3. A manually signed copy of the form and amendments thereto shall be filed 
   with each national securities exchange on which any class of securities 
   of the registrant is registered.

4. Amendments to the notifications must also be filed on form 12b-25 but need 
   not restate information that has been correctly furnished. The form shall
   be clearly identified as an amended notification.

5. Electronic Filers. This form shall not be used by electronic filers unable
   to timely file a report solely due to electronic difficulties.
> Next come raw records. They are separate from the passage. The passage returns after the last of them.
Simulation summary

Crystal & Space group & Method & Bulk modulus B0 [GPa] & experiment \\
\hline
Ba4Ce3O9(O2) & P-1, #2 & r²SCAN & 106 & - \\
Co2BeAl & Fm-3m & r²SCAN & 202 & - \\
Li3SbTe3 & Pna2_1, #33 & r²SCAN & 15 & - \\
LaAu5 & P6/mmm, #191 & r²SCAN & 121 & - \\
RbCuGaSb2O8 & Pm, #6 & r²SCAN & 114 & - \\
BaIrAs2 & C2/m, #12 & r²SCAN & 81 & - \\
Ta3AuC2Sb & P2_1/m, #11 & PBEsol & 189 & - \\
La2CeNiO6 & P4/mmm, #123 & r2SCAN+U & 151 & - \\
RhPtSb2 & Pnnm, #58 & r²SCAN & 147 & - \\
CaY4N4 & P2/m, #10 & r²SCAN & 114 & - \\
Sc2ZrGe3 & Cmcm, #63 & r²SCAN & 107 & - \\
BaCu2TiS4 & P2_1/c, #14 & r2SCAN+rVV10 & 43 & - \\
Ni7PtGa16S32 & C2/m & r2SCAN+U+rVV10 & 45 & - \\
Cr4Nb9S16 & C2, #5 & r²SCAN & 100 & - \\
CuMg8Zn6AlTe16 & I-42m, #121 & r²SCAN & 43 & - \\
Pr3SbSe3 & R3c, #161 & r2SCAN+rVV10 & 67 & - \\
NaPa3P4 & R-3m, #166 & r²SCAN & 73 & - \\
Cs5La2Th10Ga30 & P6/mmm, #191 & r2SCAN+rVV10 & 23 & - \\
CoNi2Pt & P4/mmm, #123 & r²SCAN & 215 & - \\
Ra3Ga3NbSi2O14 & P321, #150 & r²SCAN & 98 & - \\
BaPbS2 & R-3m, #166 & r2SCAN+rVV10 & 53 & - \\
TiIr7 & Fm-3m, #225 & r²SCAN & 348 & - \\
Sc9B6N4H4 & P3m1, #156 & r²SCAN & 158 & - \\
Mg12TeS11 & P2_1/m, #11 & r²SCAN & 75 & - \\
La2Be31Si2 & P-6, #174 & r²SCAN & 102 & - \\
ZrW2O8 & P2_13, #198 & r²SCAN & 100 & bulk modulus = 72.5 GPa (cubic) \\
Ca48HfAl17 & P-1, #2 & r²SCAN & 28 & - \\
BaSc8Sn2Te8 & Cmcm, #63 & r²SCAN & 54 & - \\
Ir2Cu3 & R-3m, #166 & r²SCAN & 230 & - \\
ZnInI3 & Pmma, #51 & r2SCAN+rVV10 & 14 & - \\
CaMgSi & Pnma, #62 & PBEsol & 53 & - \\
MgAu2HfO4 & P2/m, #10 & r²SCAN & 139 & - \\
{"compound": "GeSi7", "space_group": "Pm, #6", "system": "P atom occupying a Si lattice site (site 7 of 7), 1-in-28 replacement", "method": "GGA-PBEsol", "remark": "doubtful: it includes the strain energy of another functional's geometry", "substitution energy [eV]": 0.2}
{"compound": "NbMoAl10", "space_group": "R-3, #148", "system": "Si atom occupying an Al lattice site (next to 9 Al and 3 Mo), 1-in-40 replacement", "method": "PET-OMat-S (machine-learned potential)", "substitution energy [eV]": 0.4}
{"compound": "tetragonal perovskite SrHfO3", "system": "Ca atom occupying a Sr lattice site, 1-in-6 replacement", "method": "rSCAN", "remark": "doubtful: it includes the strain energy of another functional's geometry", "substitution energy [eV]": 0.3}
{"compound": "zinc-blende GaN", "space_group": "F-43m", "system": "C substituting for N, 1 in 16", "method": "GGA-PBE", "remark": "doubtful: it includes the strain energy of another functional's geometry", "substitution energy [eV]": 3.2}
{"compound": "In2B2AsP3", "space_group": "Pm", "system": "Ge substituting for In (next to 1 As and 3 P), 1 in 8", "method": "PET-MAD-S 1.6 (machine-learned potential)", "substitution energy [eV]": -0.3}
{"compound": "HfZrTiN3", "space_group": "P3m1, #156", "system": "F atom occupying a N lattice site (next to 3 Hf and 3 Zr), 1-in-12 replacement", "method": "SevenNet-0 (machine-learned potential)", "substitution energy [eV]": 0.4}
{"compound": "CdCl2", "space_group": "C2/m, #12", "system": "Al atom occupying a Cd lattice site, 1-in-12 replacement", "method": "PBE+D3(BJ)", "substitution energy [eV]": 0.5}
{"compound": "orthorhombic SiS2", "system": "O atom occupying a S lattice site, 1-in-24 replacement", "method": "PBE+D3", "remark": "doubtful: it includes the strain energy of another functional's geometry", "substitution energy [eV]": -2.1}
{"compound": "Ta2WMoC4", "space_group": "C2, #5", "system": "P atom occupying a C lattice site (next to 2 Mo, 3 Ta and 1 W), 1-in-12 replacement", "method": "r2SCAN meta-GGA", "substitution energy [eV]": 0.0}
{"compound": "SrPbNb2O6", "space_group": "P4/mmm", "system": "In substituting for Pb, 1 in 4", "method": "SevenNet-0 (machine-learned potential)", "substitution energy [eV]": -0.5}
{"compound": "β-Si3N4", "system": "O atom occupying a N lattice site (site 2 of 2), 1-in-16 replacement", "method": "PBE+D3(BJ)", "remark": "doubtful: it includes the strain energy of another functional's geometry", "substitution energy [eV]": 1.2}
{"compound": "NbMoSe2Te2", "space_group": "P-6m2", "system": "Bi substituting for Te, 1 in 8", "method": "DFT-LDA", "remark": "doubtful: it includes the strain energy of another functional's geometry", "substitution energy [eV]": 0.5}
First-principles data

crystal & symmetry & system & theory & remark & result \\
\hline
cubic WMn2Si & Fm-3m & (110) facet, 8.1 Å film & HISS & - & density of states within about 0.2 eV of the Fermi level 0.267 states/eV per atom; spin polarisation near the Fermi level 24.60 %; largest spin moment on one atom 3.446 μB \\
CuPSe & Pnma & (001) surface, 10.7 Å film & r2SCAN-L & - & density of states within about 0.2 eV of the Fermi level 0.504 states/eV per atom \\
Ni2Si & - & thin film exposing the (100) face, about 8 Å thick, with Co for the outermost Ni & DFT (r2SCAN) & - & density of states within about 0.2 eV of the Fermi level 0.321 states/eV per atom; spin polarisation near the Fermi level 20.91 %; largest spin moment on one atom 1.574 μB \\
tetragonal MnCoCdSi & P4mm & (110) facet, 5.8 Å film & DFT (PBEsol) & - & density of states within about 0.2 eV of the Fermi level 0.778 states/eV per atom; spin polarisation near the Fermi level -20.84 %; largest spin moment on one atom 3.105 μB \\
tetragonal V5W2Cr & I4/mmm & (100) facet, 6.3 Å film & DFT (r2SCAN) & - & density of states within about 0.2 eV of the Fermi level 1.275 states/eV per atom \\
orthorhombic Pt2Cu & Cmcm & - & MS1 & - & density of states within about 0.2 eV of the Fermi level 0.958 states/eV per atom \\
RhPdBi4 & P4/mmm & (101) surface, 11.6 Å film & HSE12s & doubtful: the k-mesh, or the interpolation on it, may be too coarse & density of states within about 0.2 eV of the Fermi level 0.374 states/eV per atom \\
orthorhombic V5Ni & Cmmm & - & v2-sregTM & - & density of states within about 0.2 eV of the Fermi level 1.143 states/eV per atom \\
tetragonal FePtCu2 & P4mm & (110) facet, 7.6 Å film & hybrid DFT (HSE06) & - & density of states within about 0.2 eV of the Fermi level 0.330 states/eV per atom; spin polarisation near the Fermi level -35.35 %; largest spin moment on one atom 3.467 μB \\
orthorhombic SrLaAu3 & Cmcm & (110) facet, 7.9 Å film & DFT (PBEsol) & - & density of states within about 0.2 eV of the Fermi level 0.660 states/eV per atom \\
hexagonal Zr2Ga & P63/mmc & (10-10) facet, 4.2 Å film & hybrid DFT (HSE06) & - & density of states within about 0.2 eV of the Fermi level 1.218 states/eV per atom \\
Ti2Mo2Ru & I4/mmm & - & hybrid DFT (HSE06) & - & density of states within about 0.2 eV of the Fermi level 0.401 states/eV per atom \\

When HfO$_2$ containing a three-coordinate vacancy with Δμ(O) set to −2 eV is calculated with VASP (PBEsol, Makov-Payne) (remark: Fermi level 2 eV below the conduction edge), the formation energy is 2.81 eV.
Computed values

When gaseous AlBr3(SMe2) (name: tribromo(dimethyl sulfide)aluminium) is calculated with ωB97X-D3(BJ), the Hirshfeld charge on the Al atom is 0.29 e, the Hirshfeld charge on each Br atom is -0.21 e and the Hirshfeld charge on the dimethyl sulfide ligand is 0.35 e.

{"formula": "GaTi4N3", "sg": "P63/mmc", "xc": "r2SCAN meta-GGA", "remark": "metallic, and in good metals electrons carry most of the heat", "Wiedemann–Franz estimate of κ_e at T = 300 K [W/m·K]": 15, "ratio of bulk modulus to shear modulus": 1.37, "longitudinal sound velocity v_L [km s⁻¹]": 8.71, "transverse wave speed c_T [km s⁻¹]": 5.29, "average sound velocity [km s⁻¹]": 5.85, "Debye temperature (Θ_D) [K]": 779, "minimum lattice thermal conductivity κ_min [W/m·K]": 2.2}
{"formula": "Ni₃Cu", "sg": "R3̄m", "xc": "r2SCAN meta-GGA", "remark": "metallic, and in good metals electrons carry most of the heat", "carrier thermal conductivity LσT at 300 K calculated with PBEsol [W/m·K]": 320, "ratio of bulk modulus to shear modulus": 2.22, "longitudinal sound velocity v_L [km s⁻¹]": 5.93, "transverse wave speed c_T [km s⁻¹]": 3.15, "average sound velocity [km s⁻¹]": 3.52, "Debye temperature (Θ_D) [K]": 475, "minimum lattice thermal conductivity κ_min [W/m·K]": 1.4}
{"formula": "γ-TiCu", "sg": "P4/nmm", "xc": "r2SCAN meta-GGA", "remark": "metallic, and in good metals electrons carry most of the heat", "Wiedemann–Franz estimate of κ_e at T = 300 K [W/m·K]": 39, "ratio of bulk modulus to shear modulus": 2.16, "longitudinal sound velocity v_L [km s⁻¹]": 5.98, "transverse wave speed c_T [km s⁻¹]": 3.20, "average sound velocity [km s⁻¹]": 3.57, "Debye temperature (Θ_D) [K]": 440, "minimum lattice thermal conductivity κ_min [W/m·K]": 1.2, "experimental value": "Cu0.5Ti0.5 (alloy, amorphous): Debye temperature = 326 K (calorimetric, melt-spun ribbon, from low-temperature T^3 term, pulse calorimetry)"}
{"formula": "Ti₃TaAl₂C₂", "sg": "P3m1", "xc": "r2SCAN meta-GGA", "remark": "metallic, and in good metals electrons carry most of the heat", "Wiedemann–Franz estimate of κ_e at T = 300 K [W/m·K]": 36, "ratio of bulk modulus to shear modulus": 1.25, "longitudinal sound velocity v_L [km s⁻¹]": 7.47, "transverse wave speed c_T [km s⁻¹]": 4.65, "average sound velocity [km s⁻¹]": 5.12, "Debye temperature (Θ_D) [K]": 634, "minimum lattice thermal conductivity κ_min [W/m·K]": 1.6}
{"formula": "DyNi₄As₂", "sg": "P4₂/mnm", "xc": "r2SCAN meta-GGA", "remark": "metallic, and in good metals electrons carry most of the heat", "Wiedemann–Franz estimate of κ_e at T = 300 K [W/m·K]": 18, "ratio of bulk modulus to shear modulus": 2.32, "longitudinal sound velocity v_L [km s⁻¹]": 5.22, "transverse wave speed c_T [km s⁻¹]": 2.73, "average sound velocity [km s⁻¹]": 3.05, "Debye temperature (Θ_D) [K]": 379, "minimum lattice thermal conductivity κ_min [W/m·K]": 1.0}
{"formula": "HfZrSnC", "sg": "P6₃mc", "xc": "r2SCAN meta-GGA", "remark": "metallic, and in good metals electrons carry most of the heat", "Wiedemann–Franz estimate of κ_e at T = 300 K [W/m·K]": 43, "ratio of bulk modulus to shear modulus": 1.58, "longitudinal sound velocity v_L [km s⁻¹]": 5.28, "transverse wave speed c_T [km s⁻¹]": 3.09, "average sound velocity [km s⁻¹]": 3.43, "Debye temperature (Θ_D) [K]": 392, "minimum lattice thermal conductivity κ_min [W/m·K]": 0.94}
{"formula": "Pt₅InAs", "sg": "P4/mmm", "xc": "r2SCAN meta-GGA", "remark": "metallic, and in good metals electrons carry most of the heat", "κ_e at 300 K (Wiedemann–Franz, PBEsol+SOC) [W/m·K]": 44, "ratio of bulk modulus to shear modulus": 3.19, "longitudinal sound velocity v_L [km s⁻¹]": 4.21, "transverse wave speed c_T [km s⁻¹]": 1.98, "average sound velocity [km s⁻¹]": 2.23, "Debye temperature (Θ_D) [K]": 261, "minimum lattice thermal conductivity κ_min [W/m·K]": 0.70}
{"formula": "As₃Se₂", "sg": "R3̄m", "xc": "r²SCAN+rVV10", "remark": "metallic, and in good metals electrons carry most of the heat", "electronic thermal conductivity at 300 K from the Wiedemann–Franz law (r2SCAN) [W/m·K]": 11, "ratio of bulk modulus to shear modulus": 2.46, "longitudinal sound velocity v_L [km s⁻¹]": 3.37, "transverse wave speed c_T [km s⁻¹]": 1.73, "average sound velocity [km s⁻¹]": 1.94, "Debye temperature (Θ_D) [K]": 205, "minimum lattice thermal conductivity κ_min [W/m·K]": 0.48}
{"formula": "NiPtSi2", "sg": "P4mm", "xc": "r2SCAN meta-GGA", "remark": "metallic, and in good metals electrons carry most of the heat", "carrier thermal conductivity LσT at 300 K calculated with PBEsol [W/m·K]": 49, "ratio of bulk modulus to shear modulus": 2.34, "longitudinal sound velocity v_L [km s⁻¹]": 5.44, "transverse wave speed c_T [km s⁻¹]": 2.83, "average sound velocity [km s⁻¹]": 3.17, "Debye temperature (Θ_D) [K]": 401, "minimum lattice thermal conductivity κ_min [W/m·K]": 1.1}
{"formula": "Sc₃Si₅", "sg": "Fdd2", "xc": "r2SCAN meta-GGA", "remark": "metallic, and in good metals electrons carry most of the heat", "Wiedemann–Franz estimate of κ_e at T = 300 K [W/m·K]": 20, "ratio of bulk modulus to shear modulus": 1.35, "longitudinal sound velocity v_L [km s⁻¹]": 7.52, "transverse wave speed c_T [km s⁻¹]": 4.59, "average sound velocity [km s⁻¹]": 5.07, "Debye temperature (Θ_D) [K]": 587, "minimum lattice thermal conductivity κ_min [W/m·K]": 1.4}
{"formula": "Cu₄AgSn", "sg": "F4̄3m", "xc": "r2SCAN meta-GGA", "remark": "metallic, and in good metals electrons carry most of the heat", "Wiedemann–Franz estimate of κ_e at T = 300 K [W/m·K]": 61, "ratio of bulk modulus to shear modulus": 3.60, "longitudinal sound velocity v_L [km s⁻¹]": 4.25, "transverse wave speed c_T [km s⁻¹]": 1.91, "average sound velocity [km s⁻¹]": 2.16, "Debye temperature (Θ_D) [K]": 266, "minimum lattice thermal conductivity κ_min [W/m·K]": 0.77}
{"formula": "ScNi4In", "sg": "F-43m", "xc": "r2SCAN meta-GGA", "remark": "metallic, and in good metals electrons carry most of the heat", "Wiedemann–Franz estimate of κ_e at T = 300 K [W/m·K]": 31, "ratio of bulk modulus to shear modulus": 2.32, "longitudinal sound velocity v_L [km s⁻¹]": 5.61, "transverse wave speed c_T [km s⁻¹]": 2.93, "average sound velocity [km s⁻¹]": 3.28, "Debye temperature (Θ_D) [K]": 412, "minimum lattice thermal conductivity κ_min [W/m·K]": 1.1}
{"formula": "CaPdPtGa₂", "sg": "I4̄m2", "xc": "r2SCAN meta-GGA", "remark": "metallic, and in good metals electrons carry most of the heat", "Wiedemann–Franz estimate of κ_e at T = 300 K [W/m·K]": 33, "ratio of bulk modulus to shear modulus": 3.43, "longitudinal sound velocity v_L [km s⁻¹]": 3.86, "transverse wave speed c_T [km s⁻¹]": 1.77, "average sound velocity [km s⁻¹]": 1.99, "Debye temperature (Θ_D) [K]": 224, "minimum lattice thermal conductivity κ_min [W/m·K]": 0.59}
{"formula": "SrMgPdAg", "sg": "R3m", "xc": "r2SCAN meta-GGA", "remark": "metallic, and in good metals electrons carry most of the heat", "Wiedemann–Franz estimate of κ_e at T = 300 K [W/m·K]": 85, "ratio of bulk modulus to shear modulus": 1.91, "longitudinal sound velocity v_L [km s⁻¹]": 3.65, "transverse wave speed c_T [km s⁻¹]": 2.03, "average sound velocity [km s⁻¹]": 2.26, "Debye temperature (Θ_D) [K]": 231, "minimum lattice thermal conductivity κ_min [W/m·K]": 0.51}
{"formula": "LaRu₂GeAs", "sg": "I4mm", "xc": "r2SCAN meta-GGA", "remark": "metallic, and in good metals electrons carry most of the heat", "Wiedemann–Franz estimate of κ_e at T = 300 K [W/m·K]": 27, "ratio of bulk modulus to shear modulus": 1.69, "longitudinal sound velocity v_L [km s⁻¹]": 5.12, "transverse wave speed c_T [km s⁻¹]": 2.95, "average sound velocity [km s⁻¹]": 3.27, "Debye temperature (Θ_D) [K]": 367, "minimum lattice thermal conductivity κ_min [W/m·K]": 0.87}
{"formula": "Zr₅N₆", "sg": "C2/m", "xc": "r2SCAN meta-GGA", "remark": "metallic, and in good metals electrons carry most of the heat", "carrier thermal conductivity LσT at 300 K calculated with PBEsol [W/m·K]": 22, "ratio of bulk modulus to shear modulus": 1.50, "longitudinal sound velocity v_L [km s⁻¹]": 8.10, "transverse wave speed c_T [km s⁻¹]": 4.81, "average sound velocity [km s⁻¹]": 5.33, "Debye temperature (Θ_D) [K]": 677, "minimum lattice thermal conductivity κ_min [W/m·K]": 1.8}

Calculated properties

Q: What does PET-OMat-S (machine-learned potential) give for MnAg3 (space group #25)?
A: The bulk modulus B_0 is 86 GPa.

Task: estimate the PBEsol result for Ni5AuZn6 (space group Pmmm) (+1% uniaxial strain along [100]).
Answer: unit-cell edge length a 3.417 angstrom, length of lattice vector b 5.331 angstrom, unit-cell parameter c 8.001 angstrom, calculated density 10.06 g cm⁻³, average nearest-neighbor distance 2.515 angstrom and min. Zn–1NN distance 2.485 angstrom

Task: estimate the GFN1-xTB (tight binding) result for HfGeSi4N8 (space group #216).
Answer: modulus of rigidity (Hill average) 104.5 GPa, Hill-averaged Young's modulus 265.8 GPa, C11 305.0 GPa, C12 137.5 GPa and C44 121.3 GPa

Q: What does MACE-MPA-0+D3(BJ) (machine-learned potential) give for InLiP2O6 (space group #5)?
A: The volume is 12 Å³ per atom.

Task: estimate the PBEsol result for titanium orthosilicate (space group #3) (strained +1.5% in shear between [100] and [001]).
Answer: E_strained − E_unstrained 0.217 meV/atom and τ_shear 0.298 GPa

Task: estimate the PBEsol result for a sheet of TiVPbS6 (on the lattice of TiVSnS6).
Answer: average nearest-neighbor distance 2.360 angstrom, separation of the outermost nuclei along the surface normal 3.342 angstrom and mean distance between the lead site and the 6 closest atoms 2.705 angstrom

Q: What does GW (G₀W₀@LDA) give for cubic barium titanate (under biaxial strain of -1.5% in the (001) plane)?
A: The computed E_gap is 3.1 eV.
In the lab, unstrained BaTiO3 (Pm-3m) shows a band gap of 3.41 eV (thermal gap from high-temperature equilibrium conductivity (above 600 C), conductivity minimum vs PO2).

Task: estimate the PBEsol result for B7N4P3 (space group #160).
Answer: electronic density of states near the Fermi level (within about 0.4 eV) 0.045 states/eV per atom

Q: What does optB88-vdW give for VW2Ge3Si3 (space group I4mm)?
A: The electronic density of states near the Fermi level (within about 0.2 eV) is 0.320 states/eV per atom.

Q: What does PET-OMat-S (machine-learned potential) give for gold (space group #225) (ε_[001] = -0.8%, uniaxial)?
A: The volume is 18 Å³ per atom.
Measurements on unstrained Au (Fm-3m) find a volume of 16.96 Å³/atom (diffraction).

Q: What does LDA give for CaCdSSe (space group Pmm2)?
A: The electron band mass is 0.22 m₀.

Q: What does HSE06 give for a 2D sheet of HfSSe (constrained to the PtSSe lattice)?
A: The computed E_gap is 1.2 eV.

Q: What does PBEsol give for MnNiBi2 (space group #164)?
A: The electronic density of states near the Fermi level (within about 0.2 eV) is 0.691 states/eV per atom, the spin polarisation of the electronic states near the Fermi level is -29.80 % and the maximum local spin moment is 3.661 Bohr magnetons.

Q: What does BLYP give for CPb3 (space group #115) (remark: doubtful: it includes the strain energy of another functional's geometry)?
A: The ΔE_f is 0.8 eV atom⁻¹.

Q: What does PET-OMAD-S (machine-learned potential) give for Pb2ZrSnO6 (space group #25) (under biaxial strain of +1.2% in the (010) plane)?
A: The E_strained − E_unstrained is 2.965 meV/atom and the mean in-plane normal stress in the tension-positive convention is 2.762 GPa.

Task: estimate the PW91 result for ScZnAlO4 (space group #160).
Answer: ΔE_f -2.9 eV atom⁻¹

Task: estimate the HSE06@PBE result for InGaO3 (space group #161).
Answer: computed E_gap 2.9 eV
As measured, InGaO3 (β-Ga2O3 type, C2/m) has a band gap of 3.3 eV (approximate).

Task: estimate the HSE06@PBE result for AuAlAsI (space group R3m) (-0.8% biaxial strain in the (0001) plane).
Answer: computed min. direct gap 1.672 eV

Task: estimate the vdW-DF-cx result for LiLa4CuO8 (space group #65).
Answer: electron band mass 2.61 m₀

Q: What does PBEsol give for L12 MgAg3 (space group #221) ((001)-plane biaxial strain: +1.5%, cell clamped out of plane)?
A: The average nearest-neighbor distance is 2.906 angstrom, the min. Mg–1NN distance is 2.906 angstrom and the maximum first-shell Mg–neighbour separation r_max is 2.928 angstrom.

Task: estimate the r²SCAN result for ordered Ge0.75Sn0.25 (space group #65).
Answer: volume 21 Å³ per atom

Task: estimate the PBE result for PbGeSi14 (space group #111).
Answer: ΔE_f 0.1 eV atom⁻¹

Task: estimate the r²SCAN result for IrCu3Al8 (space group C222) (+1.5% biaxial strain in the (010) plane).
Answer: unit-cell edge length a 4.933 angstrom, length of lattice vector b 8.366 angstrom, unit-cell parameter c 8.736 angstrom, calculated density 5.515 g cm⁻³, average nearest-neighbor distance 2.538 angstrom and min. Ir–1NN distance 2.467 angstrom

Task: estimate the r²SCAN+rVV10 result for La3LuO6 (space group #8).
Answer: volume 15 Å³ per atom

Q: What does rev-vdW-DF2 give for ordered MoSe0.25Te1.75 (space group #156) (under biaxial strain of +1% in the (0001) plane)?
A: The unit-cell edge length a is 3.540 angstrom, the unit-cell parameter c is 27.72 angstrom, the calculated density is 7.486 g cm⁻³, the average nearest-neighbor distance is 2.708 angstrom, the min. Te–1NN distance is 2.731 angstrom and the maximum first-shell Te–neighbour separation r_max is 2.741 angstrom.

Task: estimate the PBE result for a 2D sheet of ReSSe.
Answer: vacuum work function 4.4 eV

Q: What does revTPSS give for manganese antimonide (space group #194)?
A: The volume is 19 Å³ per atom.
Measurements on MnSb (P63/mmc) find a volume of 21.26 Å³/atom (diffraction).

Task: estimate the AM05 result for La2MnSnO6 (space group #12).
Answer: maximum local spin moment 4.391 Bohr magnetons

Task: estimate the GW (G₀W₀@PBE) result for ZrTi3O8 (space group C222).
Answer: computed E_gap 3.7 eV

Task: estimate the PBEsol result for NbMo (space group #65).
Answer: wavenumber of the lowest-lying optical phonon at the Brillouin zone centre (negative if imaginary) 196.2 cm⁻¹

Task: estimate the PBE+U+D3(BJ) result for Mg5ZnSe6 (space group #123).
Answer: harmonic average of the effective mass of holes over crystal directions 0.487 m₀, modulus of rigidity (Hill average) 46.89 GPa, Hill-averaged Young's modulus 114.6 GPa, C11 130.8 GPa and C12 39.99 GPa

Q: What does PBEsol give for a 2D sheet of ordered W0.5Mo0.5S2 (uniaxially strained by +1.5% along a shortest lattice vector, transverse dimensions unchanged)?
A: The E_strained − E_unstrained is 2.625 meV/atom and the uniaxial membrane stress (negative in compression) is 2.085 N/m.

Filers 
   unable to submit a report within the time period prescribed due to 
   difficulties in electronic filing should comply with either Rule 201 or 
   Rule 202 of Regulation S-T ((section mark)232.201 or (section mark)232.202
   of this chapter) or apply for an adjustment in filing date pursuant to
   Rule 13(b) of Regulation S-T ((section mark)232.13(b) of this chapter).


<PAGE>



                      PART III - NARRATIVE

On March 6, 1995, the Registrant acquired all of the assets associated 
with the Balfour Healthcare Division of Kayser-Roth Corporation.  Due to 
the nature and size of this acquisition, the Registrant was required to focus 
all of its time and efforts prior to March 6,1995 toward the completion of 
the acquisition and has been required to spend a substantial amount of time
subsequent to such date facilitating the transition of the Balfour division.  
As a result, the Registrant was unable to complete the preparation of and 
distribute to its accountants a draft of its Form 10-K until March 28, 1995.  
In addition, in fiscal 1994 the Registrant engaged new independent 
accountants, BDO Seidman.  As a result of their relatively recent engagement 
and the late date on which they received the draft Form 10-K, BDO Seidman 
will be unable to complete their review of the Form 10-K and the related 
financial statements and report prior to March 31, 1995.  Therefore, due to 
the recent substantial acquisition and the relatively new relationship with 
their independent accountants, the Registrant will be unable to file its 
Form 10-K by March 31, 1995.  The Registrant will, however, file such 
Form 10-K on or before April 15, 1995.


                   PART IV - OTHER INFORMATION

The following is a brief summary of the Registrant's results of operations 
for the year ended December 31, 1994:

Net sales for 1994 increased 11.1% over 1993, from $50,855,000 to $56,506,000.
Gross margin increased from $13,479,000 in 1993 to $14,255,000 in 1994, but 
declined as a percentage of net sales from 26.5% in 1993 to 25.2% in 1994.  
Selling, general and administrative expenses decreased from $11,594,000 in 
1993 to $11,008,000 in 1994, a decrease as a percentage of sales from 22.7% in 
1993 to 19.5% in 1994.  Net income increased from $984,000 in 1993 to 
$1,946,000 in 1994, net income per share increasing from $.54 in 1993 to
$1.05 in 1994.

Working capital increased by $1,573,000 over 1993, from $18,293,000 in 1993 to 
$19,866,000 in 1994.  Cash provided by operating activities was $396,000 in 
1994, compared to cash used in operating activities of $869,000 in 1993.


<PAGE>

March 31, 1995


Mr. Thomas I. Nail,
Chief Financial Officer
Alba-Waldensian, Inc.
201 St. Germain
Valdese, North Carolina 28690



Dear Mr. Nail:

As you know the Company was unable to prepare and distribute the first draft
of its Form 10-K until March 28, 1995. Given the fact that this is the
first year in which we have been engaged to review the Form 10-K and related
financial statements, we have not been able to complete our review of the
Form 10-K in sufficient time to consent to the inclusion of our report 
thereon.

We fully expect to complete our review in sufficient time for the Company 
to file the Form 10-K on or before April 15, 1995.